While you walk through the woods searching for antlers, keep a lookout for other hints from the past. If you see daffodils or other bulbs popping up, take a break and take inventory of the surroundings. 


While daffodils grow wild, many times they are clues to an old home place. The humble homes of our Appalachian ancestors were decorated with transplanted bulbs. Some old beds have done so well that they look like thick bladed green lawns on the forest floor. 


Near the bulbs, a mound of a long forgotten home may be tangled in vines. Remnants of a chimney give a clue to where families used to warm themselves on the cold nights of winter. 


Watch your step as you walk around so as not to twist your ankle on another clue to the past: walnuts. The ones the animals haven’t eaten  scatter the ground. The old residents either built their homes next to a tree or planted one shortly after building. 


Walnuts would have been a good addition to the diet at the time, but it would not have been the most abundant mast crop.
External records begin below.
DFT results

| Formula | Space group | System | Method | Mean Tl 4f7/2 core-level shift due to screening [eV] |
|---|---|---|---|---|
| TlSb2O6 | P-31m | element: Tl | r2SCAN | -0.44 |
Calculations on Li3PdGa3O8 (R-3m, rhombohedral) with r2SCAN yield an electron density of states mass of 1.9 m_e, an effective density of conduction states at 300 K of 6.8e+19 per cm³, a distance to the next conduction band of 0.86 eV, a hole mass of 3.0 m_e, a hole density of states mass of 3.7 m_e and an effective density of valence states at 300 K of 1.8e+20 per cm³. With r2SCAN+rVV10, we obtain for Cs2MnRhS4 (C2/c, monoclinic) an electron density of states mass of 2.2 m_e, an effective density of conduction states at 300 K of 7.9e+19 per cm³, a distance to the next conduction band of its spin of 0.04 eV, a hole mass of 7.0 m_e, a hole density of states mass of 6.6 m_e and an effective density of valence states at 300 K of 4.2e+20 per cm³. Calculations on Ra2UO4 (Pbam, orthorhombic) with r2SCAN+U yield an electron density of states mass of 0.53 m_e, an effective density of conduction states at 300 K of 9.8e+18 per cm³, a distance to the next conduction band of its spin of 0.36 eV, a hole mass of 7.4 m_e, a hole density of states mass of 9.0 m_e and an effective density of valence states at 300 K of 6.8e+20 per cm³. Calculations on PtGeTe (P213, cubic) with r2SCAN yield an electron density of states mass of 2.8 m_e, an effective density of conduction states at 300 K of 1.2e+20 per cm³, a distance to the next conduction band of 0.00 eV, a hole mass of 0.22 m_e, a hole density of states mass of 1.3 m_e and an effective density of valence states at 300 K of 3.9e+19 per cm³. With r2SCAN+rVV10, we obtain for K4Au2SbP (Amm2, orthorhombic) an electron density of states mass of 0.42 m_e, an effective density of conduction states at 300 K of 6.9e+18 per cm³, a distance to the next conduction band of 0.53 eV, a hole mass of 2.0 m_e, a hole density of states mass of 2.2 m_e and an effective density of valence states at 300 K of 8.1e+19 per cm³. With r2SCAN, we obtain for NaInOSe (Pmc21) an electron density of states mass of 0.27 m_e, an effective density of conduction states at 300 K of 3.5e+18 per cm³, a distance to the next conduction band of 2.03 eV, a hole mass of 2.1 m_e, a hole density of states mass of 4.4 m_e and an effective density of valence states at 300 K of 2.3e+20 per cm³. With r2SCAN+rVV10, we obtain for NaLiBrCl (P63mc, hexagonal) an electron density of states mass of 0.41 m_e, an effective density of conduction states at 300 K of 6.6e+18 per cm³, a distance to the next conduction band of 0.62 eV, a hole mass of 3.6 m_e, a hole density of states mass of 5.7 m_e and an effective density of valence states at 300 K of 3.4e+20 per cm³. Calculations on Sr2PtO4 (Cmce, orthorhombic) with r2SCAN yield an electron density of states mass of 2.8 m_e, an effective density of conduction states at 300 K of 1.2e+20 per cm³, a distance to the next conduction band of 1.17 eV, a hole mass of 1.9 m_e, a hole density of states mass of 3.2 m_e and an effective density of valence states at 300 K of 1.5e+20 per cm³. Calculations on NaCuMg2F8 (Cmmm, orthorhombic) with r2SCAN yield an electron density of states mass of 25 m_e, an effective density of conduction states at 300 K of 3.2e+21 per cm³, a distance to the next conduction band of its spin of 0.35 eV, a hole mass of 9.4 m_e, a hole density of states mass of 13 m_e and an effective density of valence states at 300 K of 1.1e+21 per cm³. With r2SCAN+U, we obtain for RbUCl6 (R-3m) an electron density of states mass of 11 m_e, an effective density of conduction states at 300 K of 9.5e+20 per cm³, a distance to the next conduction band of its spin of 0.00 eV, a hole mass of 44 m_e, a hole density of states mass of 15 m_e and an effective density of valence states at 300 K of 1.5e+21 per cm³. With r2SCAN+rVV10, we obtain for La2Br5 (P21/m, monoclinic) an electron density of states mass of 3.5 m_e, an effective density of conduction states at 300 K of 1.6e+20 per cm³, a distance to the next conduction band of its spin of 0.01 eV, a hole mass of 13 m_e, a hole density of states mass of 10 m_e and an effective density of valence states at 300 K of 8e+20 per cm³. Calculations on BeAm2Si2O7 (P-421m, tetragonal) with r2SCAN yield an electron density of states mass of 0.35 m_e, an effective density of conduction states at 300 K of 5.1e+18 per cm³, a distance to the next conduction band of its spin of 0.91 eV, a distance to the conduction bottom of the other spin of 0.36 eV, a hole density of states mass of 15 m_e and an effective density of valence states at 300 K of 1.5e+21 per cm³. With r2SCAN+rVV10, we obtain for Rb2NpI4Br2 (C2/m, monoclinic) an electron density of states mass of 4.7 m_e, an effective density of conduction states at 300 K of 2.5e+20 per cm³, a distance to the next conduction band of its spin of 0.00 eV, a distance to the conduction bottom of the other spin of 0.76 eV, a hole mass of 1.8 m_e and a hole density of states mass of 1.3 m_e. Calculations on GaMo4Te4Se4 (F-43m, cubic) with r2SCAN yield an electron density of states mass of 10 m_e, an effective density of conduction states at 300 K of 8.4e+20 per cm³, a distance to the next conduction band of its spin of 0.66 eV, a distance to the conduction bottom of the other spin of 0.73 eV, a hole mass of 3.5 m_e and a hole density of states mass of 2.4 m_e. Calculations on Ba2As2Te5 (P21, monoclinic) with r2SCAN+rVV10 yield an electron density of states mass of 0.79 m_e, an effective density of conduction states at 300 K of 1.8e+19 per cm³, a distance to the next conduction band of 0.00 eV, a hole mass of 1.1 m_e, a hole density of states mass of 2.0 m_e and an effective density of valence states at 300 K of 6.9e+19 per cm³. With r2SCAN+U, we obtain for Cu2CoCrO4 (P-3m1) an electron density of states mass of 4.5 m_e, an effective density of conduction states at 300 K of 2.4e+20 per cm³, a distance to the next conduction band of its spin of 0.02 eV, a hole mass of 4.7 m_e, a hole density of states mass of 10 m_e and an effective density of valence states at 300 K of 8.1e+20 per cm³. Calculations on ordered MnTe0.75Se0.25 (P-6m2, hexagonal) with r2SCAN yield an electron density of states mass of 3.7 m_e, an effective density of conduction states at 300 K of 1.8e+20 per cm³, a distance to the next conduction band of its spin of 0.03 eV, a hole mass of 0.31 m_e, a hole density of states mass of 0.69 m_e and an effective density of valence states at 300 K of 1.4e+19 per cm³. Calculations on ZrNb3O6 (R-3, rhombohedral) with r2SCAN yield an electron density of states mass of 9.1 m_e, an effective density of conduction states at 300 K of 6.9e+20 per cm³, a distance to the next conduction band of 0.72 eV, a hole mass of 2.6 m_e, a hole density of states mass of 2.9 m_e and an effective density of valence states at 300 K of 1.2e+20 per cm³. Calculations on La5Mo4O16 (P1, triclinic) with r2SCAN+U yield an electron density of states mass of 7.1 m_e, an effective density of conduction states at 300 K of 4.7e+20 per cm³, a distance to the next conduction band of its spin of 0.02 eV, a distance to the conduction bottom of the other spin of 0.20 eV, a hole mass of 3.9 m_e and a hole density of states mass of 3.7 m_e. Calculations on Ba3B6O11(OH)2 (Pc) with r2SCAN yield an electron density of states mass of 0.87 m_e, an effective density of conduction states at 300 K of 2e+19 per cm³, a distance to the next conduction band of 0.32 eV, a hole mass of 2.5 m_e, a hole density of states mass of 7.3 m_e and an effective density of valence states at 300 K of 4.9e+20 per cm³. Calculations on TlAgI2 (I4/mcm, tetragonal) with r2SCAN+rVV10 yield an electron density of states mass of 0.46 m_e, an effective density of conduction states at 300 K of 7.8e+18 per cm³, a distance to the next conduction band of 1.21 eV, a hole mass of 0.84 m_e, a hole density of states mass of 0.74 m_e and an effective density of valence states at 300 K of 1.6e+19 per cm³. Calculations on SrCaTeSe (R3m) with r2SCAN+rVV10 yield an electron density of states mass of 0.97 m_e, an effective density of conduction states at 300 K of 2.4e+19 per cm³, a distance to the next conduction band of 2.17 eV, a hole mass of 0.66 m_e, a hole density of states mass of 1.0 m_e and an effective density of valence states at 300 K of 2.7e+19 per cm³. With r2SCAN+rVV10, we obtain for ordered Ga0.5Al0.5Sb (I-42d, tetragonal) an electron density of states mass of 0.67 m_e, an effective density of conduction states at 300 K of 1.4e+19 per cm³, a distance to the next conduction band of 0.00 eV, a hole mass of 0.32 m_e, a hole density of states mass of 0.74 m_e and an effective density of valence states at 300 K of 1.6e+19 per cm³. Calculations on Y2SnAt2 (R-3m, rhombohedral) with r2SCAN+rVV10 yield an electron density of states mass of 2.1 m_e, an effective density of conduction states at 300 K of 7.8e+19 per cm³, a distance to the next conduction band of 1.86 eV, a hole mass of 0.69 m_e, a hole density of states mass of 1.5 m_e and an effective density of valence states at 300 K of 4.5e+19 per cm³.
amorphous InGaZnO4 of low density (5.53 g/cm³), In atom (neighbours O at 2.04, 2.07, 2.13 and 2.14 Å; nearest metal Ga at 3.05 Å; 2.18 Å from the defect) at an O vacancy (charge +2; the missing O was bonded to 1 In, 1 Ga and 1 Zn; nearest metals Ga at 1.8 Å, Zn at 1.8 Å, In at 2.2 Å, Zn at 2.8 Å and Zn at 3.3 Å) by r2SCAN (remark: not checked against measurements; a learned potential made the glass; without the cell's charged background, about 0.2 eV higher per unit of positive charge; with the core hole its sign may differ) → In 1s BE shift (initial state only) vs. mean In BE of the defect-free film 0.77 eV, initial-state In 1s core-level binding energy shift relative to the same atom in the defect-free structure 0.86 eV
amorphous In-Ga-Zn oxide (In:Ga:Zn = 3:1:2), In atom (bonded to 5 O and 1 H; to 6 O without the defect; 2.02 Å from the defect) at an O vacancy holding one H (charge +1; as H on metal; the missing O was bonded to 3 In; nearest metals In at 2.0 Å, In at 2.0 Å, In at 2.2 Å, Ga at 3.5 Å and Zn at 3.7 Å) by r2SCAN (remark: not checked against measurements; a learned potential made the glass; without the cell's charged background, about 0.2 eV higher per unit of positive charge; with the core hole its sign may differ) → In 1s BE shift (initial state only) vs. mean In BE of the defect-free film 0.52 eV, initial-state In 1s core-level binding energy shift relative to the same atom in the defect-free structure 0.74 eV
In-Ga-Zn oxide (amorphous, 1:2:1 metal atomic ratio), In atom (bonded to 6 O; to 5 O without the defect; 2.74 Å from the defect) at an O vacancy holding two H (charge +2; as one H on metal and a hydroxyl; the missing O was bonded to 2 In, 1 Ga and 1 Zn; nearest metals Zn at 2.0 Å, Ga at 2.1 Å, In at 2.5 Å, In at 2.9 Å and Ga at 3.2 Å) by r2SCAN (remark: not checked against measurements; a learned potential made the glass; without the cell's charged background, about 0.2 eV higher per unit of positive charge; with the core hole its sign may differ) → In 1s BE shift (initial state only) vs. mean In BE of the defect-free film 0.65 eV, initial-state In 1s core-level binding energy shift relative to the same atom in the defect-free structure 0.69 eV
non-crystalline In-Zn oxide of metal composition In:Zn = 5:1, In atom (bonded to 5 O; 3.60 Å from the defect) at an O vacancy holding two H (charge +2; as one H on metal and a hydroxyl; the missing O was bonded to 4 In and 1 Zn; nearest metals Zn at 2.0 Å, In at 2.3 Å, In at 2.6 Å, In at 2.7 Å and In at 2.8 Å) by r2SCAN (remark: not checked against measurements; a learned potential made the glass; without the cell's charged background, about 0.2 eV higher per unit of positive charge; with the core hole its sign may differ) → In 1s BE shift (initial state only) vs. mean In BE of the defect-free film 0.09 eV, initial-state In 1s core-level binding energy shift relative to the same atom in the defect-free structure 0.04 eV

Chestnut trees dominated our landscape for years until a fungus from Asia made its way into our forest in the early 1900’s. 


Still, signs of the mighty Chestnut are seen with hopeful shoots growing out of old Chestnut stumps. These shoots are born to die as the fungus will get them before maturity. 


A walk in the woods this time of year is well worth the effort. When the temperature rises for a nice afternoon hike, keep an eye out for clues of the past. They could be a recent clue retelling a deer’s life cycle, or a window into a culture almost lost. While the spring-like days make us hope for future warmth, the foliage-free landscapes reveals hints to our past. 

Keep your eyes peeled as you look for clues from the past on your next walk in the woods.